Minimise establishment costs with low-dose slug killer

Slug numbers are building in many areas following recent unsettled weather, which is likely to prompt a surge in slug pellet orders over the next few weeks.

With grain prices under pressure metaldehyde, rather than the more costly ferric phosphate, could be first choice for many growers this autumn.

See also: Monitoring shows rise in metaldehyde ‘spikes’

While this is better for the bank balance, it could lead to further problems of metaldehyde being found in surface waters, especially if the autumn and winter turn wet.

Including low-dose metaldehyde pellets in the programme could alleviate the problem, believes Suffolk-based Prime Agriculture agronomist Steve Baldock.

Several years of independent/distributor trials and experience on farm shows these pellets are as effective as the 3% standard in controlling slugs, but can reduce the presence of metaldehyde in water, he explains.

“On farm we’ve had real success using Metamax 1.5% pellets while sticking to good practice as laid out in Metaldehyde Stewardship Group (MSG) guidelines.

Steve Baldock

Steve Baldock

“We’ve also been involved with Essex and Suffolk Water in various catchments using these low-dose pellets plus ferric phosphate and have successfully controlled slugs and kept surface water levels below the 1ppb permitted in drinking water.”

Prime Agriculture has switched almost exclusively to 1.5% metaldehyde pellets.

“We are all aware of the issues with metaldehyde in water,” says Mr Baldock.

“It makes no sense to continue using 3% pellets when you can reduce by half the amount of active ingredient per application while maintaining efficacy.”

It follows that more applications of low-dose pellets can also be made while keeping within MSG guidelines, which state a maximum of 210g/ha of metaldehyde should be applied between 1 August and 31 December.

That equates to just 7kg/ha of standard 3% metaldehyde pellets, but 14kg/ha of the 1.5% pellets.

That allows three applications of 4-5kg/ha, Mr Baldock explains.

Metamax pellets are smaller than the standard pellet and very durable, so these reduced rates still put down 32-40 baiting points/sq m, ensuring effective, long-lasting control and less chance of leaching.

Oilseed rape crops usually receive 5kg/ha at drilling, repeated where necessary a week later.

Rarely, the remaining 4kg/ha available might be needed.
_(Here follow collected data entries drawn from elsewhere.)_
Nb3ZrCN3 (Pm)

This crystal was derived from Hf3ZrCN3 (Pm; itself made from HfN by substitution) by replacing Hf by Nb.

How was it computed?
Structure relaxed by PBEsol in the program VASP. Relaxed separately: the machine-learned potential SevenNet-0.

Computing times, on virtual CPUs of a shared server
Method | k-points | One run
PBEsol (VASP) | 7×12×7 | 5.3 min on 2 CPUs
SCAN (VASP) | 7×12×7 | 3.7 min on 6 CPUs
SevenNet-0 | n/a | under 1 s on 1 CPU
One run is the wall time to compute the 8-atom cell from scratch, at fixed geometry with those k-points, plus any analysis of its bands, orbitals and charges, which differs between methods.

The density of states is a broadened average over interpolated bands, and can be 20% or more from the value at the Fermi level itself. The formation energy's elemental references include diamond-cubic C.

Where are the atoms?
{"space_group": "Pm (No. 6)", "abc_angstrom": [5.257, 3.03, 5.461], "angles": [90, 90.38, 90], "sites": [["C", "1a", 0.9944, 0, 0.504], ["N", "1a", 0.9943, 0, 0.9971], ["N", "1b", 0.5057, 0.5, 0.9928], ["N", "1b", 0.5043, 0.5, 0.5069], ["Zr", "1a", 0.336, 0, 0.2482], ["Nb", "1b", 0.835, 0.5, 0.2557], ["Nb", "1a", 0.6669, 0, 0.7501], ["Nb", "1b", 0.1633, 0.5, 0.7453]]}

What does the calculation predict?
Method | Formation energy (eV/atom) | Volume per atom (Å³) | Bulk modulus (GPa) | Density of states at E_F (states/eV per atom)
PBEsol | −1.294 | 10.87 | n/a | 0.38
SevenNet-0 | −1.052 | 11.38 | 290 | n/a

It has no band gap in PBEsol, and the states at the Fermi level are mainly Nb d.

What is known of its stability?
At 0 K, SevenNet-0 finds no imaginary vibration in a supercell of 64 atoms.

Wheat after oilseed rape also gets 5kg/ha at drilling. Fields with a history of the pest get a further dose seven days later. Elsewhere, bait traps are used.

Ferric phosphate pellets complement the programme, says Mr Baldock.

These are used on headlands and in wetter conditions when there is more risk to water or, rarely, when the 210g/ha limit has been reached.

‘Why use more if you don’t need to’

Cultural control is the first line of defence against slugs at A Johnson & Son’s Lodge Farm, Hunston, near Bury St Edmunds, where David Johnson grows a range of combinable crops, mainly for seed.

Oilseed rape, in which slugs flourish, is only grown once every six years at most. All crops are rolled after drilling.

This strategy keeps farm’s lighter, sandy loam soils almost slug-free. But the heavy clay loams need watching.

“We aim to get a fine, firm finish to our seed-beds,” says Mr Johnson.

“Increasingly we are using a Claydon drill which helps.

“We use it for all our oilseed rape and some heavy-land wheat.

“The fields walk drier than those drilled with the combination drill, which also keeps slug numbers in check.”

“We find 4kg/ha of Metamax per application is enough – where slug pressure is lower we put on less.”
David Johnson, Suffolk grower

Wheat after oilseed rape needs pelleting, sometimes on the stubble if populations are high and always after sowing.

“We find 4kg/ha of Metamax per application is enough – where slug pressure is lower we put on less.”

Although tramlines are set at 24m, pellets are applied at 18m centres using a Stocks single-disc applicator mounted on a quad bike.

“Pellets spread a bit thinly towards the edges if you go wider, though a sprayer-mounted applicator would probably work fine.

“But our method is less affected by wind and we can travel at any time.”

Mr Johnson finds the 1.5% pellets have given excellent control over the past 10 years.

“Why use more if you don’t need to? It’s important that we all play our part in stewardship or we could lose metaldehyde altogether.”